Extract, Transform, and Load (ETL) is the process that has been used to share data between applications, transactional systems, and data warehouses for decades. It essentially works like this; you define an integration, pull the data out of the source system, use some mapping and aggregation rules to transform the data into the format needed by the target system and then you load (save) the data in the target system’s database.
While this process seems simple and intuitive, it has a few problems that are leading many companies to question the sustainability of the practice. For solution and data architects, ETL can quickly become integration hell.
- The need to pre-define what data needs to move between the systems and what transformations need to take place
- Moving more data than you need
- The complexity of tracking data through multiple systems
- The effort/cost of keeping ETL processes up to date as source and target systems change
- The security vulnerabilities exposed during the ETL process itself
ETL works great in situations where you are defining a system or a set of integrations that will be stable for a long time -that isn’t the reality for most modern business-IT ecosystems. The push for business agility has caused applications and business processes to change rapidly, thereby increasing the cost of integration between applications. This application data integration churn is difficult for ETL solutions to support.
Significantly reduce your ETL burden
The good news for the IT industry is that there are now ways to reduce your use of ETL and help get your staff out of ETL hell. You can do this by relying on three key principles:
- If you can use the data directly from the source system, don’t copy it at all. Much of the system integrations and ETL setups that have been built over the past few decades were developed as a work-around to compute capacity and performance in individual applications. Transactional data was moved out of source systems and into data warehouses for reporting in order to avoid analytics processes slowing down transactional workflows. With compute now being both fast and cheap, often your transactional systems can handle processing analytics and new transactions at the same time without a measurable performance impact.

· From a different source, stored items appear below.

Al 6.193 1.774 4.947
Al 9.277 1.789 4.948
Al 4.639 4.421 4.927
Al -1.545 4.466 4.948
Al 1.567 4.478 4.937
Al 7.711 4.478 4.937
Al 10.823 4.466 4.948
Al -0.015 7.144 4.947
Al 9.293 7.144 4.947
Al 3.054 7.167 4.927
Al 6.224 7.167 4.927
Al -4.641 9.824 4.948
Al -1.549 9.824 4.948
Al 1.539 9.836 4.947
Al 4.639 9.799 4.937
Al 7.739 9.836 4.947
Al -3.095 12.502 4.948
Al 3.093 12.499 4.948
Al 6.185 12.499 4.948
Al 12.373 1.786 4.95
Al -3.095 7.144 4.952
Al -6.189 12.503 4.952
Al -0.001 12.503 4.952
N -0.004 1.784 6.843
N 3.081 1.76 6.843
N 6.197 1.76 6.843
N 9.282 1.784 6.843
N 12.373 1.786 6.843
N -1.552 4.464 6.843
N 1.542 4.463 6.84
N 7.736 4.463 6.839
N 10.83 4.464 6.843
N -3.095 7.147 6.845
N -0.03 7.148 6.843
N 9.308 7.148 6.843
N -4.637 9.826 6.843
N -1.553 9.826 6.843
N 1.528 9.846 6.843
N 4.639 9.828 6.839
N 7.75 9.846 6.843
N -6.187 12.502 6.845
N -3.095 12.497 6.843
N -0.003 12.502 6.845
N 3.091 12.507 6.843
N 6.187 12.507 6.843
N 4.639 4.349 6.866
Al 4.639 6.251 6.938
N 2.991 7.203 6.866
N 6.287 7.203 6.866
Al 1.543 0.889 7.426
Al 4.639 0.894 7.42
Al 7.735 0.889 7.426
Al 10.826 0.893 7.425
Al 13.92 0.893 7.425
Al 0.003 3.575 7.418
Al 3.091 3.558 7.426
Al 6.187 3.558 7.425
Al 9.275 3.575 7.417
Al 12.373 3.572 7.424
Al -1.553 6.252 7.426
Al 1.532 6.257 7.426
Al 7.746 6.257 7.425
Al 10.831 6.252 7.426
Al -3.095 8.931 7.425
Al 0 8.93 7.421
Al 3.081 8.939 7.426
Al 6.197 8.939 7.426
Al 9.278 8.93 7.42
Al -4.641 11.61 7.425
Al -1.548 11.61 7.425
Al 1.543 11.614 7.426
Al 4.639 11.604 7.418
Al 7.735 11.614 7.426
N 4.639 6.251 9.242
N 1.542 0.889 9.319
N 4.639 0.889 9.315
N 7.736 0.889 9.319
N 10.828 0.894 9.317
N 13.919 0.894 9.317
N -0.009 3.568 9.312
N 3.077 3.559 9.317
N 6.201 3.559 9.317
N 9.287 3.568 9.312
N 12.373 3.571 9.317
N 1.526 6.245 9.317
N 7.752 6.245 9.317
N -1.554 6.25 9.319
N 10.832 6.25 9.319
N -3.095 8.931 9.319
N -0.005 8.933 9.315
N 9.283 8.933 9.315
N 3.089 8.951 9.317
N 6.189 8.951 9.317
N -4.641 11.609 9.319
N -1.549 11.609 9.319
N 1.544 11.615 9.319
N 4.639 11.618 9.312
N 7.734 11.615 9.319
Al 4.639 4.499 9.83
Al 3.122 7.128 9.83
Al 6.156 7.128 9.83
Al -0.001 1.788 9.9
Al 3.093 1.789 9.899
Al 6.185 1.789 9.899
Al 9.279 1.788 9.899
Al 12.373 1.786 9.901
Al -1.547 4.465 9.899
Al 1.546 4.466 9.892
Al 7.732 4.466 9.892
Al 10.825 4.465 9.899
Al -3.095 7.144 9.903
Al 0.001 7.144 9.898
Al 9.277 7.144 9.898
Al -4.643 9.823 9.902
Al -1.546 9.823 9.902
Al 1.548 9.822 9.899
Al 4.639 9.823 9.892
Al 7.731 9.822 9.899
Al -6.189 12.503 9.904
Al -3.095 12.505 9.902
Al -0.001 12.503 9.903
Al 3.093 12.502 9.899
Al 6.185 12.502 9.9
N 4.639 4.464 11.749
N 3.091 7.145 11.749
N 6.187 7.145 11.749
N -0.003 1.786 11.79
N 3.092 1.78 11.786
N 6.186 1.78 11.786
N 9.281 1.786 11.79
N 12.373 1.786 11.792
N -1.549 4.464 11.79
N 1.54 4.462 11.778
N 7.738 4.462 11.778
N 10.827 4.464 11.79
N -3.095 7.145 11.793
N -0.007 7.147 11.786
N 9.285 7.147 11.786
N -4.641 9.824 11.793
N -1.549 9.824 11.793
N 1.54 9.827 11.786
N 4.639 9.83 11.778
N 7.738 9.827 11.786
N -6.188 12.503 11.793
N -3.095 12.501 11.793
N -0.002 12.502 11.793
N 3.093 12.504 11.79
N 6.186 12.504 11.79
Al 1.548 0.896 12.378
Al 4.639 0.898 12.378
Al 7.73 0.896 12.378
Al 10.825 0.892 12.378
Al 13.921 0.892 12.378
Al 0.004 3.576 12.377
Al 3.101 3.582 12.359
Al 6.177 3.582 12.359
Al 9.274 3.576 12.377
Al 12.373 3.574 12.378
Al -1.544 6.252 12.378
Al 1.558 6.255 12.359
Al 4.639 6.251 12.352
Al 7.72 6.255 12.359
Al 10.822 6.252 12.378
Al -3.095 8.93 12.38
Al 0.003 8.928 12.378
Al 3.096 8.918 12.359
Al 6.182 8.918 12.359
Al 9.275 8.928 12.378
Al -4.642 11.61 12.38
Al -1.548 11.61 12.38
Al 1.547 11.606 12.378
Al 4.639 11.603 12.377
Al 7.731 11.606 12.378
N 3.085 3.571 14.237
N 6.193 3.571 14.237
N 1.54 6.246 14.237
N 7.738 6.246 14.237
N 4.639 6.251 14.236
N 3.094 8.938 14.237
N 6.184 8.938 14.237
N 1.544 0.892 14.264
N 4.639 0.893 14.265
N 7.734 0.892 14.264
N 10.827 0.893 14.267
N 13.919 0.893 14.267
N -0.005 3.57 14.264
N 9.283 3.57 14.264
N 12.373 3.572 14.267
N -1.55 6.25 14.264
N 10.828 6.25 14.264
N -3.095 8.931 14.268
N -0.001 8.931 14.265
N 9.279 8.931 14.265
N -4.641 11.609 14.268
N -1.549 11.609 14.268
N 1.546 11.612 14.264
N 4.639 11.614 14.264
N 7.732 11.612 14.264
Al 1.557 4.472 14.847
Al 7.721 4.472 14.847
Al 4.639 9.81 14.847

- Only move the data you need when you need to use it. Transition from pushing data downstream to pulling data at the time of consumption. This not only lowers the amount of data that gets copied amongst systems, but it ensures that the data that your users and business processes consume is as current as possible. When you push data through a system, you develop the challenge of keeping the target data up to date with changes in the source system. By pulling data when you need it, any changes have already been applied.
- Plan for change. Where ETL was designed for stability, modern IT environments are designed for agility. That means you need to move from fixed, pre-defined integrations and ETL definitions towards a solution that centralizes your connection management and makes data available across the enterprise. This may be an operational data warehouse, or it may be simply an enterprise data bus. What you are looking for is flexibility and the ability to reconfigure your flow of data whenever business needs or systems change.
Moving out of ETL hell and finding a solution that feels more like data heaven starts with developing a more agile mindset about how data flows across your organization. Don’t assume you’ll know in advance what your business will need or assume that the systems you have today will be the systems you have in your IT environment tomorrow. Look for modern data management platforms like Actian that will enable you to manage your connections in a consistent way, aggregate your data for use across the enterprise, and provide the analytics tools to develop the insights you need today and a new set of insights tomorrow.